THERE ARE sumptuous offerings wherever you turn in Pharaoh in Canaan: The Untold Story, including an impressive array of fashion accessories.
“We divided the jewelry into two categories,” says Arieh.
“There is jewelry that imitates the Egyptian style, but was made in Canaan, and things that were imported from Egypt. Then there are the gold objects. The source of gold in those times was Egypt. All this jewelry is Canaanite, but the gold came from Egypt.”
Interestingly, gold was more readily available than silver. That market situation was reversed once Egyptian rule here came to an end.
“Then gold suddenly vanished from Canaan, and silver, which probably came from Anatolia [Turkey] or Greece, became very popular,” Arieh notes.
The exhibition takes on a far more contemporary nature when you suddenly spy a print of the famous triad from the Camp David Accords, with a smiling Anwar Sadat, Menachem Begin and Jimmy Carter. The iconic photograph provides the backdrop for a bent scimitar dating to around 1200-1500 BCE.
“The sword was put out of action back in ancient times,” says Arieh.

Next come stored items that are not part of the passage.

First-principles data

RPBE on r²SCAN+rVV10 geometries run on single Au atom on free-standing ML 1H-MoS2 with one empty S column (remark: not checked against measurements) finished: energy barrier for passing through the monolayer from the landing site = 3.73 eV
RPBE on r²SCAN+rVV10 geometries run on one Rh atom on free-standing monolayer 1T-HfS2 with two S vacancies, one in each face and as close as they can be (remark: not checked against measurements; leaving the opening costs more) finished: energy barrier for passing through the monolayer from the landing site = 1.62 eV
r²SCAN+rVV10 on rev-vdW-DF2 geometries run on single Rh atom on freestanding 1H-NbS2 monolayer with one S vacancy in the top S layer (remark: not checked against measurements; a trap on the path costs more to leave; from below, a trap on the path costs more to leave; noisy, as this method makes the sheet falsely magnetic) finished: activation energy for passing through the sheet from above, starting from the landing site = 1.64 eV, activation energy for passing through the sheet from below, starting from the landing site = 1.51 eV
RPBE on r²SCAN+rVV10 geometries run on one Zn atom on a free-standing pristine ZrS2 monolayer with the octahedral 1T structure (remark: not checked against measurements) finished: energy barrier for passing through the monolayer from the landing site = 2.54 eV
Simulation summary

Nb2MoGa2 in P4/mbm, tetragonal, H_{i} (q = 0), 30-atom cell; r²SCAN-L; N(E) within ~0.4 eV of E_F: 0.453 states/eV per atom
Ti6C5F in C2/m, monoclinic, V_{C} (q = 0) (site 3 of 3), 36-atom cell; GGA-PBEsol; N(E) within ~0.4 eV of E_F: 0.326 states/eV per atom
Ta4Nb4AsP7 in Cm, monoclinic, Ta_{Nb} (q = 0) (site 3 of 4), 32-atom cell; HSEsol; N(E) within ~0.4 eV of E_F: 0.129 states/eV per atom
YAu6Al in C2/m, neutral Au-on-Y antisite, 32-atom cell; DFT-LDA; N(E) within ~0.4 eV of E_F: 0.319 states/eV per atom
NiAs-type ScTe; HSE; N(E) within ~0.4 eV of E_F: 0.518 states/eV per atom
Nb3WSi2C6 in P3m1, Al substituting for Si (site 1 of 2), 1 in 6; r²SCAN; N(E) within ~0.4 eV of E_F: 0.391 states/eV per atom
CaNi3CuB in P6/mmm, hexagonal, Ag_{Cu}, 1 in 6; r²SCAN+rVV10; N(E) within ~0.4 eV of E_F: 0.357 states/eV per atom
Y4SbAsSe2 in P2/m, monoclinic, Ga_{As}, 1 in 4; BEEF-vdW; N(E) within ~0.4 eV of E_F: 0.340 states/eV per atom
Zr3Zn3N in Fd-3m, cubic; HSE12s; N(E) within ~0.4 eV of E_F: 0.572 states/eV per atom
Ta5WAl2C4 in P-3m1, neutral Ta interstitial, 48-atom cell; N12 (remark: doubtful: the cells may differ in a second way, such as a distortion that only some of them made, so their differences needn't come from the stated change); N(E) within ~0.4 eV of E_F: 0.334 states/eV per atom
Ti4Co3 in R-3, rhombohedral, V_{Ti} (q = 0) (next to 8 Ti), 28-atom cell; GGA-PBEsol; N(E) within ~0.4 eV of E_F: 1.153 states/eV per atom; near-E_F spin polarization: 11.54 %; net magnetic moment of the simulation cell (spin only): 5.4 μ_B; maximum site-projected spin moment: 0.548 μ_B
L12 VPd3, Y_{Pd}, 1 in 24; HISS (remark: doubtful: the cells may be in different spin or electronic states, so their differences needn't come from the stated change); N(E) within ~0.4 eV of E_F: 0.314 states/eV per atom; near-E_F spin polarization: 6.24 %; net magnetic moment of the simulation cell (spin only): 18.87 μ_B; maximum site-projected spin moment: 2.446 μ_B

“It was probably intentionally damaged when it was placed in the grave of a soldier and, in 1979, when Begin went to visit Sadat, the museum gave him a replica for Begin to take to Egypt, to give to Sadat as a symbol of peace, as in the prophesy of Isaiah ‘They will beat their swords into plowshares and their spears into pruning hooks.’ “The stand of the replica bears the legend: ‘There should be no more wars. This sword was bent 3,300 years ago.’ I have been told that the replica is now in the War Museum in Egypt, as a symbol of peace.”
One of the most eye-catching exhibits is a chalkstone stela with gorgeous polychromic figures and hieroglyphics. The find was discovered in Deir El-Medina in southern Egypt and dates from the 13th century BCE. It exemplifies a fascinating aspect of Egyptian- Canaanite coexistence in that shows Egyptian figures worshiping Canaanite deities. It appears that the Egyptian rulers felt so secure in their culture and imperial power that they were not concerned about the possibility that their subjects might be swayed by foreign gods.

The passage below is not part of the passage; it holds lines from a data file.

Computed values

HSE06@PBE run on orthorhombic Ca3PbF8 (#65), -1.5% equibiaxial strain in (001) finished: calculated E_gap = 6.52 eV
PBE0@PBE run on orthorhombic K2Zn3P2I2 (#46), with the lattice vectors of K2Zn3P2Br2 finished: calculated E_gap = 3.64 eV
DFT-LDA run on tetragonal MgSnO2 (#99) finished: calculated E_gap = 1.35 eV
HSE06@PBE run on BaLiAgGeSe4 (I-4), +1% uniaxial strain along [001] finished: calculated E_gap = 1.51 eV
rSCAN run on cubic TiCoBi (#216) finished: calculated E_gap = 1.04 eV
optB88-vdW run on HfTaN (Pm), Pm order with 50% unlike pairs finished: calculated E_gap = 0.00 eV
HSE06@PBE run on HfS2, sheet, -1.5% biaxial strain in its plane finished: calculated E_gap = 2.07 eV
HSEsol run on 3R-tungsten diselenide finished: calculated E_gap = 1.46 eV; vs lab value: WSe2 (P63/mmc): band gap 1.2 eV (indirect)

{"compound": "SnGeTi2O8", "space_group": "Pmmm, no. 47", "system": "+1.6% [001] uniaxial strain", "method": "DFT-PBE", "effective mass of electrons [m₀]": 0.47}
{"compound": "LiSbTi2S6", "space_group": "R3, no. 146", "method": "DFT-PBE", "remark": "doubtful: the k-points may have missed a band edge, or a crossing of bands", "effective mass of electrons [m₀]": 1.09}
{"compound": "Y3Ga2N5", "space_group": "R-3m", "method": "DFT-PBE", "effective mass of electrons [m₀]": 0.27}
{"compound": "In2Ga3AsN4", "space_group": "P1", "system": "+2.4% uniaxial strain along [001]", "method": "DFT-PBEsol", "remark": "doubtful: the gap is so narrow that the bands may be inverted", "effective mass of electrons [m₀]": 0.03}
{"compound": "Ti2SnSrO6", "space_group": "P4/mmm, no. 123", "system": "at 4 GPa", "method": "DFT-PBE", "effective mass of electrons [m₀]": 0.61}
{"compound": "SbB2N3", "space_group": "P-3m1, no. 164", "method": "DFT (LDA)", "effective mass of electrons [m₀]": 0.39}
{"compound": "anhydrite (CaSO4)", "space_group": "Cmcm", "method": "DFT-PBEsol", "effective mass of electrons [m₀]": 0.52}
{"compound": "Hf2SnSiO8", "space_group": "I-4m2", "system": "+1.5% biaxial strain in the (001) plane", "method": "LAK", "effective mass of electrons [m₀]": 0.57}
{"compound": "V2BiYO8", "space_group": "I-4, no. 82", "method": "RPBE", "effective mass of electrons [m₀]": 2.35}
{"compound": "BaSrO2", "space_group": "R-3m", "system": "-4.5% biaxial strain in the (0001) plane, other dimensions held", "method": "PBEsol+D3(BJ)", "effective mass of electrons [m₀]": 0.48}
{"compound": "W4S5Se3", "space_group": "P3m1", "system": "-1.5% biaxial strain in the (0001) plane", "method": "DFT (LDA)", "effective mass of electrons [m₀]": 0.45}
{"compound": "ZnSiN2", "space_group": "P3m1, no. 156", "method": "RPBE", "effective mass of electrons [m₀]": 0.23}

www.jpost.com 13 THE EXHIBITS, which include finds that have undergone reconstructive repair work – and there is the odd replica – are complemented by some layman-friendly videos that portray the Exodus of the Children of Israel, the conquest of Jaffa by the Egyptians in the 15th century BCE, and the invention of the world’s first linear-lettered alphabet.

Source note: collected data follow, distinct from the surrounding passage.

DFT results

Compound; Symmetry; Case; Method; Average volume per atom [Å3/atom]
CrFrTe2; R-3m; -; PBEsol; 31.7
SrZnBiF; P4/nmm; +1% biaxial strain in the (001) plane; r²SCAN+SOC; 23.0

At the transition-state theory on ωB97M-V//PBE0-D3(BJ) level, the gas-phase reaction GeMe3(vinyl) → GeHMe3 + C2H2 (remark: not checked against measurements) shows a lg(k∞/s⁻¹) at T = 200 °C of -26.0, a lg(k∞/s⁻¹) at T = 300 °C of -19.1 and a lg(k∞/s⁻¹) at T = 400 °C of -14.2.
According to transition-state theory on r²SCAN-D4//PBE0-D3(BJ), the gas-phase reaction AlMe2(NiPr2) → AlMe2(NHiPr) + propene (remark: not checked against measurements) has a lg(k∞/s⁻¹) at T = 200 °C of -16.4, a lg(k∞/s⁻¹) at T = 300 °C of -11.2 and a lg(k∞/s⁻¹) at T = 400 °C of -7.5.
At the transition-state theory on CCSD(T)//ωB97M-V level, the gas-phase reaction TaEt5 → TaHEt4 + C2H4 (remark: not checked against measurements; the saddle lies below the separated products) shows a lg(k∞/s⁻¹) at T = 200 °C of 2.0, a lg(k∞/s⁻¹) at T = 300 °C of 3.9 and a lg(k∞/s⁻¹) at T = 400 °C of 5.2.
According to transition-state theory on CCSD(T)//PBE0-D3(BJ), the gas-phase reaction In(nPr)Cl2 → InHCl2 + propene (remark: not checked against measurements) has a lg(k∞/s⁻¹) at T = 200 °C of -8.9, a lg(k∞/s⁻¹) at T = 300 °C of -5.0 and a lg(k∞/s⁻¹) at T = 400 °C of -2.3.
At the transition-state theory on r²SCAN-D4//PBE0-D3(BJ) level, the gas-phase reaction P(NHtBu)3 → P(NH2)(NHtBu)2 + Me2C=CH2 (remark: not checked against measurements) shows a lg(k∞/s⁻¹) at T = 200 °C of -16.8, a lg(k∞/s⁻¹) at T = 300 °C of -11.5 and a lg(k∞/s⁻¹) at T = 400 °C of -7.7.
At the transition-state theory on ωB97M(2)//PBE0-D3(BJ) level, the gas-phase reaction GaMe2(NEtMe) → GaMe2(NHMe) + C2H4 (remark: not checked against measurements) shows a lg(k∞/s⁻¹) at T = 200 °C of -18.6, a lg(k∞/s⁻¹) at T = 300 °C of -13.0 and a lg(k∞/s⁻¹) at T = 400 °C of -9.0.
At the transition-state theory on r²SCAN-D4//PBE0-D3(BJ) level, the gas-phase reaction S(OiPr)2 → SH(OiPr) + Me2CO (remark: not checked against measurements) shows a lg(k∞/s⁻¹) at T = 200 °C of -6.6, a lg(k∞/s⁻¹) at T = 300 °C of -3.0 and a lg(k∞/s⁻¹) at T = 400 °C of -0.5.
According to transition-state theory on ωB97M(2)//ωB97M-V, the gas-phase reaction BMe2(nPr) → BHMe2 + propene (remark: not checked against measurements) has a lg(k∞/s⁻¹) at T = 200 °C of -2.9, a lg(k∞/s⁻¹) at T = 300 °C of -0.2 and a lg(k∞/s⁻¹) at T = 400 °C of 1.7.
At the transition-state theory on ωB97M-V//PBE0-D3(BJ) level, the gas-phase reaction GaH2(iBu) → GaH + isobutane (remark: not checked against measurements) shows a lg(k∞/s⁻¹) at T = 200 °C of -16.5, a lg(k∞/s⁻¹) at T = 300 °C of -11.2 and a lg(k∞/s⁻¹) at T = 400 °C of -7.5.
According to transition-state theory on ωB97M-V//PBE0-D3(BJ), the gas-phase reaction AlMe2(vinyl) → AlHMe2 + C2H2 (remark: not checked against measurements) has a lg(k∞/s⁻¹) at T = 200 °C of -8.8, a lg(k∞/s⁻¹) at T = 300 °C of -4.9 and a lg(k∞/s⁻¹) at T = 400 °C of -2.2.
According to transition-state theory on PBE0-D3(BJ), the gas-phase reaction ZnEt2 → ZnHEt + C2H4 (remark: not checked against measurements) has a lg(k∞/s⁻¹) at T = 200 °C of -8.2, a lg(k∞/s⁻¹) at T = 300 °C of -4.5 and a lg(k∞/s⁻¹) at T = 400 °C of -1.9.
According to transition-state theory on CCSD(T)//PBE0-D3(BJ), the gas-phase reaction VO(NMe2)3 → V(O)H(NMe2)2 + MeN=CH2 (remark: not checked against measurements) has a lg(k∞/s⁻¹) at T = 200 °C of -10.1, a lg(k∞/s⁻¹) at T = 300 °C of -6.0 and a lg(k∞/s⁻¹) at T = 400 °C of -3.1.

crystal  space group  functional  energy of formation [eV/atom]  expt.
intermetallic Ce3Al  P6_3/mmc  PBE0  -0.32  formation enthalpy = -108 kJ/mol (powder, 300 K, direct isoperibol calorimetry)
1. amorphous Ge27S28Te24Se21: DFT-r2SCAN (remark: a learned potential made the glass) total dielectric constant (electronic + ionic) 10.294
2. amorphous molybdenum-tantalum-nickel (59 at.% Mo, 29 at.% Ta and 12 at.% Ni): DFT-r2SCAN (remark: a learned potential made the glass; some cells are partly ordered; this method failed its lab check) total thermal conductivity κ_tot at 600 K 13.1 W/m·K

## Ag2 Al5 Ni1 (space group Pmm2)
PBEsol results
mean atomic volume: 15.2 Å3/atom

## ordered Sb2S1.5Te1.5 (space group C2/m), at 3 GPa
r²SCAN+rVV10 results
mean atomic volume: 27.2 Å3/atom

## ordered Ga0.2Al0.8P (space group Imm2), at 1 GPa
PBEsol results
mean atomic volume: 20.2 Å3/atom

## tetragonal perovskite BaTiO3
PBE results
mean atomic volume: 13.4 Å3/atom
lab value: volume 12.81 Å³/atom (298 K, diffraction)

## Bi1 O3 Ti1 (space group R-3c)
PBEsol results
mean atomic volume: 11.9 Å3/atom

## Be5 Pt1 (space group F-43m)
CHGNet 0.3.0 (machine-learned potential) results
mean atomic volume: 8.9 Å3/atom

## ordered MgS0.5Te0.5 (space group P3m1)
PET-OMat-S (machine-learned potential) results
mean atomic volume: 28.3 Å3/atom

## Cr2 Nb1 P4 Ti1 (space group Pm), at 6 GPa
PET-OMat-S (machine-learned potential) results
mean atomic volume: 14.2 Å3/atom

Simulation summary

crystal & symmetry & method & remark & enthalpy of formation [eV atom⁻¹] \\
\hline
tetragonal CaY$_{2}$Cu intermetallic & P4/mmm, tetragonal & SCAN & - & -0.10 \\
tetragonal Al$_{2}$TeSe$_{4}$ & I4/m, tetragonal & MS2 & doubtful: it includes the strain energy of another functional's geometry & -0.69 \\
AuAs & I4/mmm & RPA@r2SCAN & - & 0.16 \\
rhombohedral Au$_{3}$Sn$_{2}$Pb intermetallic & R32, rhombohedral & PET-OMat-S (machine-learned potential) & - & -0.17 \\
hexagonal Ag$_{2}$K$_{2}$SeTe & P$\bar{6}$m2, hexagonal & DFT (r2SCAN) & - & -0.78 \\
Ag2InSn & Amm2 & SG4 & - & -0.05 \\
rhombohedral calcium iridium silicide (Ca$_{2}$Ir$_{3}$Si) & R$\bar{3}$m, rhombohedral & DFT (LDA) & - & -0.64 \\
monoclinic InB$_{3}$N$_{4}$ & Pm, monoclinic & hybrid DFT (HSE06) & - & -0.47 \\
tetragonal CaPb$_{2}$SbBr$_{2}$Cl & P4/mmm, tetragonal & DFT (LDA) & - & -1.08 \\
cubic CoMg intermetallic & Pm$\bar{3}$m, cubic & RPA@PBEsol & doubtful: it includes the strain energy of another functional's geometry & 0.22 \\
rhombohedral PtHf$_{3}$S$_{7}$Te & R3m, rhombohedral & DFT (r2SCAN) & - & -1.29 \\
orthorhombic strontium palladium platinum germanide (Sr$_{2}$PdPtGe$_{6}$) & Amm2, orthorhombic & MACE-MPA-0 (machine-learned potential) & - & -0.59 \\
orthorhombic InZnNO & Pmc2$_{1}$, orthorhombic & SevenNet-l3i5 (machine-learned potential) & - & -0.66 \\
monoclinic AlGa$_{3}$PSb$_{3}$ & Cm, monoclinic & DFT (PBEsol) & - & -0.16 \\
Zn2Sn2P3Sb & C2 & SG4 & - & -0.08 \\
cubic AgFr$_{2}$AsCl$_{6}$ & Fm$\bar{3}$m, cubic & DFT (PBEsol) & - & -1.25 \\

The latter was, of course, a cornerstone development in the annals of human evolution.
It is one of the exhibition’s highlights, and comes right at the end of the circuit.
“We wanted to end with something that everyone could take with them and identify with, and which references the Western side of the affair,” Arieh explains.
“Writing was invented several times across the world, for example in Mesopotamia, in China, in Egypt and in the Americas, but all the alphabets stem from the interface between Canaan and Egypt, around 1800 BCE. Canaanite turquoise miners at Serabit el-Khadim in Sinai see all the hieroglyphics, all the gravestones – there was an enormous temple there to the goddess Hathor.” The workers were suitably intrigued and inspired by what they saw and ran with it in a history-changing initiative.
“They took around 30 symbols from the hieroglyphics. They didn’t know what they meant and they imbued the symbols with a new meaning. Each sign received the meaning of the first consonant of the word.” The rest, as we see in the accompanying video, is history.
“Every alphabet in the world comes from this genius invention,” says Arieh, “because of this liaison [between the Egyptians and the Canaanites].”
Visitors can also go home with a little something from the exhibition by writing their own name on a screen in Proto-Sinaitic script and sending it to their email address or cellphone.
“We want to do everything we can to bring the general public closer to material which can be difficult to understand,” says Arieh. He and Ben-Tor appear to have done that with aplomb.